His latest intervention, reported in The Independent today, is to claim that one in five of our jails is degenerating into conditions approaching those found in Wormwood Scrubs, which, since Sir David's damning report, has become a byword for the very worst practices in the penal system. Problems are acute in the so-called "local jails", institutions built in the last century and sited mostly in the middle of older urban centres, where high-risk-category prisoners are mixed with local offenders, perhaps on remand for minor offences. These institutions suffer from their age and the "negative culture" that prevails in them, whereby staff place too much emphasis on punishment and too little on rehabilitation and treat prisoners as "subordinates". Nor is this Sir David's only important concern. He has also drawn attention to the conditions in women's prisons, such as London's Holloway, and in young offenders' institutions, and to the incidence of drug-taking and rising suicide rates.
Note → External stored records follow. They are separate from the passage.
Relaxed structures: Fm-3m K2O(110) on Immm RbO(011)

2 cells of K2O(110) on 3 of RbO(011), with [1-12] along [31-1]; the film is strained by +2.8% and −1.9% in the plane and −0.9% along its normal. The learned potential PET-MAD placed the film on the substrate, for up to three pairs of terminations. DFT then relaxed up to 6 Å on each side of the interface, with the rest of the substrate held and the rest of the film rigid, and the same atoms of each slab alone.

The interface (36 K, 42 O and 24 Rb atoms), relaxed in r2SCAN+rVV10:
102
Lattice="-6.21 -4.6033 0 6.21 -4.6033 0 0 0 50.4" pbc="T T F"
Rb -0.013 -7.579 7.266
Rb -2.083 -2.975 7.266
Rb 2.057 -2.975 7.266
O -4.156 -4.752 7.821
O -0.016 -4.752 7.821
O 4.124 -4.752 7.821
O -4.157 -3.763 8.97
O -0.017 -3.763 8.97
O 4.123 -3.763 8.97
Rb -2.082 -5.559 9.511
Rb 2.059 -5.559 9.511
Rb -0.011 -0.956 9.511
Rb -4.14 -3.698 11.833
Rb 0 -3.698 11.833
Rb 4.14 -3.698 11.833
O -2.07 -5.503 12.369
O 2.07 -5.503 12.369
O 0 -0.9 12.369
O 0 -9.127 13.525
O -2.07 -4.524 13.525
O 2.07 -4.524 13.525
Rb 0 -6.329 14.062
Rb -2.07 -1.726 14.062
Rb 2.07 -1.725 14.062
Rb 0 -9.058 16.374
Rb -2.07 -4.454 16.374
Rb 2.07 -4.454 16.374
O 0 -6.26 16.91
O -2.07 -1.656 16.91
O 2.07 -1.656 16.91
O -4.14 -5.28 18.066
O 0 -5.28 18.066
O 4.14 -5.28 18.066
Rb -2.08 -7.09 18.596
Rb 2.068 -7.065 18.618
Rb 0.015 -2.486 18.599
Rb 4.154 -5.252 20.943
Rb 0.006 -5.236 20.929
Rb -4.14 -5.143 20.886
O -2.131 -7.008 21.38
O 0.099 -2.406 21.396
O 2.056 -6.939 21.536
O -2.118 -6.03 22.521
O 0.082 -1.46 22.562
O 2.061 -6.053 22.761
Rb -1.961 -3.318 23.021
Rb -0.14 -7.925 23.062
Rb 2.124 -3.27 23.085
K -2.662 -5.86 25.322
K 3.439 -5.815 25.341
K 0.298 -5.731 25.337
K 0.205 -1.303 25.312
O -1.304 -8.179 25.531
O -1.208 -3.566 25.6
O -4.352 -5.842 27.484
O 1.842 -5.831 27.495
K 0.311 -8.15 27.566
K -2.838 -3.545 27.61
K 3.372 -3.53 27.629
K 0.332 -3.518 27.675
O -1.253 -8.139 29.815
K 0.283 -5.853 29.78
K -2.799 -5.831 29.786
K 3.407 -5.841 29.784
O -1.267 -3.531 29.831
K 0.284 -1.212 29.787
K 0.296 -8.136 32.004
O -4.367 -5.839 32.005
O 1.843 -5.839 32.005
K -2.82 -3.532 32.004
K 0.296 -3.532 32.004
K 3.39 -3.532 32.004
O -1.262 -8.14 34.222
K -2.809 -5.834 34.221
K 0.285 -5.834 34.221
K 3.401 -5.834 34.221
O -1.262 -3.537 34.222
K 0.285 -1.231 34.221
K 0.296 -8.136 36.439
O -4.367 -5.839 36.439
O 1.843 -5.839 36.439
K -2.82 -3.532 36.438
K 0.296 -3.532 36.439
K 3.39 -3.532 36.438
O -1.262 -8.14 38.656
K -2.809 -5.834 38.656
K 0.285 -5.834 38.656
K 3.401 -5.834 38.656
O -1.262 -3.537 38.656
K 0.285 -1.231 38.656
K 0.317 -8.138 40.842
K -2.838 -3.533 40.843
K 0.317 -3.535 40.842
K 3.373 -3.533 40.843
O -4.367 -5.837 40.972
O 1.843 -5.837 40.972
O -1.258 -8.144 42.886
O -1.258 -3.541 42.886
K -2.722 -5.833 43.141
K 0.229 -5.839 43.148
K 3.488 -5.833 43.141
K 0.229 -1.235 43.148

The strained slab of Fm-3m K2O(110) alone (36 K and 18 O atoms), relaxed in r2SCAN+rVV10:
54
Lattice="-6.21 -4.6033 0 6.21 -4.6033 0 0 0 32" pbc="T T F"
K -2.727 -5.834 7.086
K 0.223 -5.837 7.081
K 3.483 -5.834 7.086
K 0.223 -1.233 7.081
O -1.26 -8.143 7.353
O -1.26 -3.539 7.353
O -4.368 -5.838 9.251
O 1.842 -5.838 9.251
K 0.316 -8.137 9.391
K -2.836 -3.533 9.393
K 0.316 -3.534 9.391
K 3.374 -3.533 9.393
O -1.265 -8.138 11.612
K -2.806 -5.833 11.56
K 0.282 -5.834 11.559
K 3.404 -5.833 11.56
O -1.265 -3.535 11.612
K 0.282 -1.231 11.559
K 0.291 -8.135 13.775
O -4.372 -5.838 13.775
O 1.838 -5.838 13.775
K -2.825 -3.531 13.775
K 0.291 -3.531 13.775
K 3.385 -3.531 13.775
O -1.267 -8.14 15.993
K -2.814 -5.833 15.992
K 0.28 -5.833 15.992
K 3.396 -5.833 15.992
O -1.267 -3.536 15.993
K 0.28 -1.23 15.992
K 0.291 -8.135 18.209
O -4.372 -5.838 18.21
O 1.838 -5.838 18.21
K -2.825 -3.531 18.209
K 0.291 -3.531 18.209
K 3.385 -3.531 18.209
O -1.267 -8.14 20.427
K -2.814 -5.833 20.427
K 0.28 -5.833 20.426
K 3.396 -5.833 20.427
O -1.267 -3.536 20.427
K 0.28 -1.23 20.426
K 0.312 -8.137 22.613
K -2.843 -3.532 22.614
K 0.312 -3.534 22.613
K 3.367 -3.532 22.614
O -4.372 -5.836 22.743
O 1.838 -5.836 22.743
O -1.263 -8.143 24.657
O -1.263 -3.54 24.657
K -2.728 -5.832 24.912
K 0.223 -5.838 24.919
K 3.482 -5.832 24.912
K 0.224 -1.234 24.919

It is a formidable agenda, and one that is necessarily mostly hidden from the public gaze. It raises questions that ministers often find inconvenient to tackle. Compared with the NHS, there is little political capital to be made from prisons. Thus the need for Sir David to remain outspoken. Funding will always be a problem for prisons. But Sir David also has other obstacles to progress that are, if anything, even more stubborn.

The Prison Officers Association (POA) has proved itself to be a formidable trade union. It is, though, serving its members poorly when it so blindly defends "its own". Sir David and his inspectors have uncovered behaviour by prison officers that is inexcusable. British prisons cannot be reduced to the status of private playgrounds for the sadistic tendencies of even a tiny minority of officers. Being a prison officer is a stressful, dangerous and often thankless job. The profession has been neglected for too long. It needs modernisation: rapid promotion for the gifted, perhaps up to governor grades; and performance-related pay. This would do a lot to counter the "negative culture" that Sir David identified.

For different reasons, Sir David gets on the nerves of both the POA and the Home Office. Which suggests that he is getting it right.